Parking. Slamming the car door shut in the cold. What you called that yearning.
What you finally gave up. We want the spring to come and the winter to pass. We want
whoever to call or not call, a letter, a kiss -- we want more and more and then more of it.
But there are moments, walking, when I catch a glimpse of myself in the window glass,
say the window of the corner video store, and I’m gripped by a cherishing so deep
for my own blowing hair, chapped face, and unbuttoned coat that I’m speechless.

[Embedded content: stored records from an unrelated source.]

According to ML-r²SCAN, glassy hafnium zirconium aluminum oxide (Zr/(Hf+Zr+Al) = 0.19, Al/(Hf+Zr+Al) = 0.14) (remark: a learned potential made the glass) has a static dielectric constant ε_0 of 19.

At the ML-r²SCAN with HSE06 band edges level, Cr on the Sn site (Cr_Sn) in monoclinic ordered Sn0.1Ge0.1Si0.8 (Cm) (remark: further charges may be stable) shows a (0/−1) CTL above the VBM of 0.6 eV.

According to ML-r²SCAN+rVV10, 1L PbI2 in contact with Y(10-10) has an unrelaxed work of separation W_sep of 3.3 J/m2.

According to ML-r²SCAN+rVV10, glassy Te-S-As (39 at.% S and 20 at.% As, balance Te) (remark: a learned potential made the glass) has an E-modulus of 17 GPa.

According to ML-r²SCAN, hexagonal K2Ba2MnNbV2O12 (P-6m2) has a ΔE_f of -2.7 eV atom⁻¹.

At the ML-r²SCAN level, orthorhombic BaYTh2Pa3BeN10 (Cmcm) shows an electron effective mass m* of 0.8 m₀.

At the ML-r²SCAN+rVV10 with HSE06 band edges level, Pt3Sn(111) on LiAlO2(100) shows an electron injection barrier of 3.0 eV.

At the ML-r²SCAN level, tetragonal CdFe2Te4 (I4/mmm) shows a bulk modulus B_0 of 35 GPa.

Estimates, from a fitted model

# ML-estimated bandgap [eV]; ML-estimated Debye temperature [kelvin]; ML-estimated bulk modulus [GPa]; ML-estimated energy of formation [eV per atom]; ML-estimated volume per atom [Å³]
PtBr4O12 is 2.5 230 22 -0.06 15.11
K0.9Li0.1F [#225] is 10.4 340 33 -2.97 18.09
Fe0.99Sc0.01I3O9 is 2.1 270 52 -0.58 14.52
Li0.05Na0.95AsSe2O8 is 4.4 320 36 -1.18 13.71
Sb0.6Bi1.4S3 is 1.3 190 34 -0.31 24.9
EuIn0.04Ga1.96Te4 is 1.2 170 27 -0.89 32.1
KY3SiSe7 is 2.3 240 49 -1.70 24.7
Tl2Se3 is 1.1 130 22 -0.23 28.1
Cs3Nb9(SO8)4 is 3.3 340 57 -2.40 15.45
Cu2Zn0.3Cd0.7SnS4 is 1.4 280 67 -0.54 20.9
Ag2Ga2SnS6 is 2.3 230 39 -0.62 22.6
Cu0.9In0.1O is 1.4 370 140 -0.85 11.33
CoIn2Se4 [I-4] is 1.4 200 37 -0.56 26.3
TlTeAsS is 1.0 140 24 -0.22 28.0
LaIn2.25Al0.75S6 is 1.9 270 57 -1.30 22.7
Na2WSe2O10 is 3.8 290 39 -1.46 13.50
Estimates, from a fitted model

# ML-estimated formation enthalpy [eV/atom]; ML-estimated bulk modulus K [GPa]
Ag0.92Co1.449Ni0.621S4 -0.42, 94
NaH2IO (Cmcm, No. 63) -1.20, 16.1
BiCaS4 -0.87, 44.7
SmGa -0.70, 63
Yb2Pt (Pnma, No. 62) -0.89, 60
TiH4 -0.17, 69
Co0.2Ru0.8Si (P2_13, No. 198) -0.58, 214
Rb2Ga2SnPdBr14 -1.12, 10.4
ML estimates (not simulated directly):

With ML-r²SCAN, we obtain for La2MgSc2Ni11 (C2/m, no. 12) an energy of the lowest non-ferromagnetic order relative to the ferromagnetic state of 2 meV per magnetic atom.

With ML-r2SCAN+rVV10, we obtain for Sm16RuZn7Ge32 (I-42m) (remark: 4f moments left out) an energy of the lowest non-ferromagnetic order relative to the ferromagnetic state of 0 meV per magnetic atom.

With ML-r²SCAN, we obtain for BaLa4TiNi3O13 (P-1, no. 2) an energy of the lowest non-ferromagnetic order relative to the ferromagnetic state of 6 meV per magnetic atom.

Calculations on Ti2VZnC (P4/mmm, no. 123) with ML-r²SCAN yield an energy of the lowest non-ferromagnetic order relative to the ferromagnetic state of -7 meV per magnetic atom.

With ML-r²SCAN, we obtain for NaCl-type CoN an energy of the lowest non-ferromagnetic order relative to the ferromagnetic state of -5 meV per magnetic atom.

Calculations on Ba2Ni4Pt2Pb (P-3m1) with ML-r²SCAN yield an energy of the lowest non-ferromagnetic order relative to the ferromagnetic state of -1 meV per magnetic atom.

With ML-r²SCAN, we obtain for Ca9GaFe3Os2Pd (C2/m) an energy of the lowest non-ferromagnetic order relative to the ferromagnetic state of -37 meV per magnetic atom.

Calculations on Pd2CeO6 (P-3m1, no. 164) with ML-r2SCAN+rVV10 yield an energy of the lowest non-ferromagnetic order relative to the ferromagnetic state of -2 meV per magnetic atom.

Calculations on Hf6Mn6Al3Ge4 (F-43m, no. 216) with ML-r²SCAN yield an energy of the lowest non-ferromagnetic order relative to the ferromagnetic state of -16 meV per magnetic atom.

With ML-r²SCAN, we obtain for Ga6V2O (C2/m, no. 12) an energy of the lowest non-ferromagnetic order relative to the ferromagnetic state of -53 meV per magnetic atom.

Calculations on Ca2Sm2Gd4O11 (C2/m) with ML-r²SCAN (remark: 4f moments left out) yield an energy of the lowest non-ferromagnetic order relative to the ferromagnetic state of -3 meV per magnetic atom.

With ML-r²SCAN, we obtain for Ru2Ge3 (P21/m) an energy of the lowest non-ferromagnetic order relative to the ferromagnetic state of -2 meV per magnetic atom.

I am living. I remember you.
Of course, the poems derive out of two vastly different situations. It must be so much easier to write about someone else's mortality rather than your own. However, Howe's poem delves into a emotion that I find so lacking in Dent's work. Howe examines the world much in the wacky way I though David Chase of the Sopranos did. She makes us stop and look at the world. She makes the ordinary magical. She reminds us of the tiny details, how wonderful and aweful.